Dhaka, July 2 (IANS) The Bangladesh government fears ‘undue pressure’ from Middle East countries, including a risk to jobs of millions of its citizens working there, as it prepares to try Islamists accused of ‘war crimes’ during the 1971 freedom movement, says a report.
‘A number of middle and top-ranking leaders said the government made the move (on holding the trial) on assurance from influential countries in the West that they would tackle any backlash from Middle East countries against the arrests of Jamaat leaders,’ The Daily Star said Friday.
The trial process began after ‘influential countries of the West’ assured Dhaka that they would ‘tackle’ any such pressures, the newspaper said, quoting sources in the ruling Awami League.
The government arrested three top officials of the Bangladesh Jamaat-e-Islami (JeI) earlier this week following a court order on a charge that they had ‘hurt sentiments of Muslims’ at a rally in March.
Their custody is being utilised to question them about their alleged role as leaders of youth wings of Islamist parties that targeted unarmed civilians in the run up to the freedom movement, the media report said.
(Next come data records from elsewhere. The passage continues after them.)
Calculated properties

We ran LAK on r2SCAN geometries on an In atom (bonded to 5 O; 3.53 Å from the defect) at an O vacancy holding one H (charge +1; as H on metal; the missing O was bonded to 2 In and 1 Ga; nearest metals In at 2.0 Å, In at 2.2 Å, Ga at 2.9 Å, In at 3.3 Å and In at 3.9 Å) in In-Ga-Zn oxide (amorphous, 4:1:1 metal atomic ratio) (remark: such values missed their lab check, which had only other elements; a learned potential made the glass; includes a lasting rearrangement of the glass) and found that its ¹¹⁵In quadrupole coupling C_Q (eQV_zz/h) is 251 MHz.

We ran HSE06 on r2SCAN geometries on an In atom (bonded to 5 O; 2.77 Å from the defect) at interstitial H (charge -1; as a hydroxyl; nearest metals Zn at 2.6 Å, In at 2.8 Å, In at 2.8 Å, Zn at 2.9 Å and Zn at 3.1 Å) in amorphous InGaZnO4 of low density (4.75 g/cm³) (remark: such values missed their lab check, which had only other elements; a learned potential made the glass; it may ionize in a larger cell; metals trap two of the electrons, and in HSE06 such forms are almost never as stable as charge +1) and found that its ¹¹⁵In quadrupole coupling C_Q (eQV_zz/h) is 206 MHz.

We ran HSE06 on r2SCAN geometries on an In atom (with a share of the trapped electrons; neighbours O at 2.17, 2.17, 2.18 and 2.40 Å; nearest metal Zn at 2.75 Å; 1.66 Å from the defect) at an O vacancy (charge 0; the missing O was bonded to 2 In and 2 Zn; nearest metals In at 1.7 Å, Zn at 2.1 Å, In at 2.2 Å, Zn at 2.6 Å and Ga at 3.2 Å) in In-Ga-Zn oxide (amorphous, 3:1:1 metal atomic ratio) (remark: such values missed their lab check, which had only other elements; a learned potential made the glass) and found that its ¹¹⁵In quadrupole coupling C_Q (eQV_zz/h) is 213 MHz and its electric field gradient asymmetry parameter is 0.43.

When an In atom (with a share of the trapped electrons; neighbours O at 2.13, 2.31, 2.35 and 2.35 Å; nearest metal Zn at 2.99 Å; 1.78 Å from the defect) at an O vacancy (charge 0; the missing O was bonded to 3 In and 1 Zn; nearest metals In at 1.8 Å, Zn at 1.8 Å, In at 2.5 Å, In at 3.1 Å and Zn at 3.6 Å) in amorphous In-Ga-Zn oxide (In:Ga:Zn = 4:2:3) is calculated with r²SCAN (remark: such values missed their lab check, which had only other elements; a learned potential made the glass; the sign means little, as η is near 1), the ¹¹⁵In quadrupole coupling C_Q (eQV_zz/h) is -269 MHz and the electric field gradient asymmetry parameter is 0.90.

When an In atom (neighbours O at 2.09, 2.13, 2.19, 2.20 and 2.28 Å; H at 2.00 Å; nearest metal Zn at 2.82 Å; 2.0 Å from the defect) at interstitial H (charge -1; as H on metal; nearest metals In at 2.0 Å, In at 2.1 Å, Zn at 2.4 Å, Zn at 2.6 Å and Zn at 2.7 Å) in amorphous In-Zn mixed oxide with a molar In-to-Zn ratio of 1:3 is calculated with r²SCAN (remark: such values missed their lab check, which had only other elements; a learned potential made the glass; usually not the lowest form at this charge), the ¹¹⁵In quadrupole coupling C_Q (eQV_zz/h) is 122 MHz and the electric field gradient asymmetry parameter is 0.63.

We ran LAK on r2SCAN geometries on an In atom (neighbours O at 2.11, 2.21, 2.22, 2.34 and 2.46 Å; H at 1.84 Å; nearest metal In at 3.36 Å; 1.84 Å from the defect) at an O vacancy holding two H (charge 0; as two H on metals; the missing O was bonded to 3 In; nearest metals In at 1.7 Å, In at 2.3 Å, In at 2.3 Å, In at 3.1 Å and In at 3.6 Å) in amorphous In-Ga-Zn oxide (In:Ga:Zn = 10:1:1) (remark: such values missed their lab check, which had only other elements; a learned potential made the glass; the sign means little, as η is near 1) and found that its ¹¹⁵In quadrupole coupling C_Q (eQV_zz/h) is -257 MHz and its electric field gradient asymmetry parameter is 0.90.

When an In atom (bonded to 5 O; 3.13 Å from the defect) at an O vacancy (charge 0; the missing O was bonded to 3 In; nearest metals In at 1.9 Å, In at 2.4 Å, In at 3.1 Å, In at 3.7 Å and In at 3.8 Å) in a-In2O3 is calculated with HSE06 on r2SCAN geometries (remark: such values missed their lab check, which had only other elements; a learned potential made the glass; the structure isn't a minimum in HSE06; it may ionize in a larger cell; includes a lasting rearrangement of the glass), the ¹¹⁵In quadrupole coupling C_Q (eQV_zz/h) is 344 MHz.

We ran LAK on r2SCAN geometries on an In atom (bonded to 5 O; 3.52 Å from the defect) at interstitial H (charge +1; as a hydroxyl; nearest metals Zn at 2.5 Å, In at 2.6 Å, In at 2.6 Å, Zn at 2.6 Å and Zn at 2.9 Å) in amorphous In-Zn mixed oxide with a molar In-to-Zn ratio of 1:1 (remark: such values missed their lab check, which had only other elements; a learned potential made the glass; includes a lasting rearrangement of the glass) and found that its ¹¹⁵In quadrupole coupling C_Q (eQV_zz/h) is -98 MHz.

We ran r²SCAN on an In atom (bonded to 5 O; 3.84 Å from the defect) at an O vacancy holding one H (charge +1; as H on metal; the missing O was bonded to 2 In and 1 Ga; nearest metals In at 2.1 Å, In at 2.4 Å, Zn at 2.6 Å, Ga at 2.7 Å and Zn at 3.1 Å) in amorphous In-Ga-Zn oxide (In:Ga:Zn = 2:1:1) (remark: such values missed their lab check, which had only other elements; a learned potential made the glass) and found that its ¹¹⁵In quadrupole coupling C_Q (eQV_zz/h) is -281 MHz and its electric field gradient asymmetry parameter is 0.48.

We ran r²SCAN on an In atom (bonded to 6 O; 3.61 Å from the defect) at an O vacancy (charge 0; the missing O was bonded to 2 In and 1 Ga; nearest metals Ga at 1.6 Å, In at 2.2 Å, In at 2.6 Å, Ga at 3.0 Å and In at 3.6 Å) in amorphous In-Ga oxide (In:Ga = 3:1) (remark: such values missed their lab check, which had only other elements; a learned potential made the glass) and found that its ¹¹⁵In quadrupole coupling C_Q (eQV_zz/h) is -100 MHz and its electric field gradient asymmetry parameter is 0.76.

We ran r²SCAN on an In atom (bonded to 5 O; to 6 O without the defect; 2.24 Å from the defect) at an O vacancy (charge 0; the missing O was bonded to 3 In and 1 Zn; nearest metals Zn at 1.6 Å, In at 2.0 Å, In at 2.2 Å, In at 2.4 Å and In at 3.6 Å) in In-Ga-Zn oxide (amorphous, 5:1:3 metal atomic ratio) (remark: such values missed their lab check, which had only other elements; a learned potential made the glass; it may ionize in a larger cell) and found that its ¹¹⁵In quadrupole coupling C_Q (eQV_zz/h) is -213 MHz and its electric field gradient asymmetry parameter is 0.30.

When an In atom (with a share of the trapped electrons; neighbours O at 2.12, 2.15, 2.27 and 2.39 Å; nearest metal In at 2.96 Å; 1.67 Å from the defect) at an O vacancy (charge 0; the missing O was bonded to 2 In and 1 Ga; nearest metals In at 1.7 Å, In at 1.9 Å, Ga at 2.3 Å, In at 3.3 Å and In at 3.7 Å) in In-Ga-Zn oxide (amorphous, 3:1:2 metal atomic ratio) is calculated with r²SCAN (remark: such values missed their lab check, which had only other elements; a learned potential made the glass; it may ionize in a larger cell), the ¹¹⁵In quadrupole coupling C_Q (eQV_zz/h) is 266 MHz and the electric field gradient asymmetry parameter is 0.51.

When an In atom (bonded to 6 O; 2.84 Å from the defect) at interstitial H (charge -1; as a hydroxyl; nearest metals Ga at 2.4 Å, Zn at 2.6 Å, Zn at 2.6 Å, In at 2.8 Å and Ga at 2.9 Å) in amorphous In-Ga-Zn oxide (In:Ga:Zn = 2:2:1) is calculated with LAK on r2SCAN geometries (remark: such values missed their lab check, which had only other elements; a learned potential made the glass; it may ionize in a larger cell; metals trap two of the electrons, and in HSE06 such forms are almost never as stable as charge +1), the ¹¹⁵In quadrupole coupling C_Q (eQV_zz/h) is -115 MHz.

When an In atom (bonded to 6 O; 2.60 Å from the defect) at interstitial H (charge +1; as a hydroxyl; nearest metals In at 2.6 Å, In at 2.6 Å, Zn at 2.7 Å, Zn at 2.8 Å and Zn at 3.0 Å) in amorphous In-Zn oxide (In:Zn = 2:1) is calculated with r²SCAN (remark: such values missed their lab check, which had only other elements; a learned potential made the glass; includes a lasting rearrangement of the glass), the ¹¹⁵In quadrupole coupling C_Q (eQV_zz/h) is 235 MHz and the electric field gradient asymmetry parameter is 0.24.

When an In atom (bonded to 5 O; 3.84 Å from the defect) at an O vacancy (charge 0; the missing O was bonded to 1 In and 2 Ga; nearest metals Ga at 1.4 Å, Ga at 2.0 Å, In at 2.1 Å, Ga at 3.4 Å and Ga at 3.4 Å) in amorphous In-Ga mixed oxide with a molar In-to-Ga ratio of 1:2 is calculated with HSE06 on r2SCAN geometries (remark: such values missed their lab check, which had only other elements; a learned potential made the glass), the ¹¹⁵In quadrupole coupling C_Q (eQV_zz/h) is -320 MHz.

When an In atom (bonded to 6 O at 2.11 to 2.24 Å) in amorphous In-Ga mixed oxide with a molar In-to-Ga ratio of 1:1 (quenched sample no. 2, free of defects) is calculated with r²SCAN (remark: such values missed their lab check, which had only other elements; a learned potential made the glass), the ¹¹⁵In quadrupole coupling C_Q (eQV_zz/h) is -106 MHz and the electric field gradient asymmetry parameter is 0.22.

When an In atom (with a share of the trapped electrons; neighbours O at 2.12, 2.12 and 2.20 Å; nearest metal In at 2.79 Å; 2.3 Å from the defect) at an O vacancy holding one H (charge -1; as H on metal; the missing O was bonded to 2 In and 2 Zn; nearest metals Zn at 2.0 Å, Zn at 2.1 Å, In at 2.1 Å, In at 2.3 Å and In at 3.7 Å) in In-Ga-Zn oxide (amorphous, 5:1:6 metal atomic ratio) is calculated with r²SCAN (remark: such values missed their lab check, which had only other elements; a learned potential made the glass; metals trap two of the electrons, and in HSE06 such forms are almost never as stable as charge +1; includes a lasting rearrangement of the glass), the ¹¹⁵In quadrupole coupling C_Q (eQV_zz/h) is -368 MHz and the electric field gradient asymmetry parameter is 0.46.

These Islamists picked on intellectuals and killed thousands from out of three million who perished in 1971.
Prime Minister Sheikh Hasina’s government and Awami League officials deny that detention of the Islamist leaders in specific cases is being utilised to start the ‘war crimes’ trial.
But the newspaper quoted unnamed middle-level party officials to say that the Jamaat chief Matiur Rahman Nizami and Secretary General Ali Ahsan Mohammad Mojahid among others were trying to ‘sabotage’ the war crimes trial and had to be apprehended.
Leader of opposition and former prime minister Khaleda Zia Thursday termed the arrests of the JeI leaders, her political allies, as ‘a heinous example of political repression in an autocratic manner’ and demanded their release.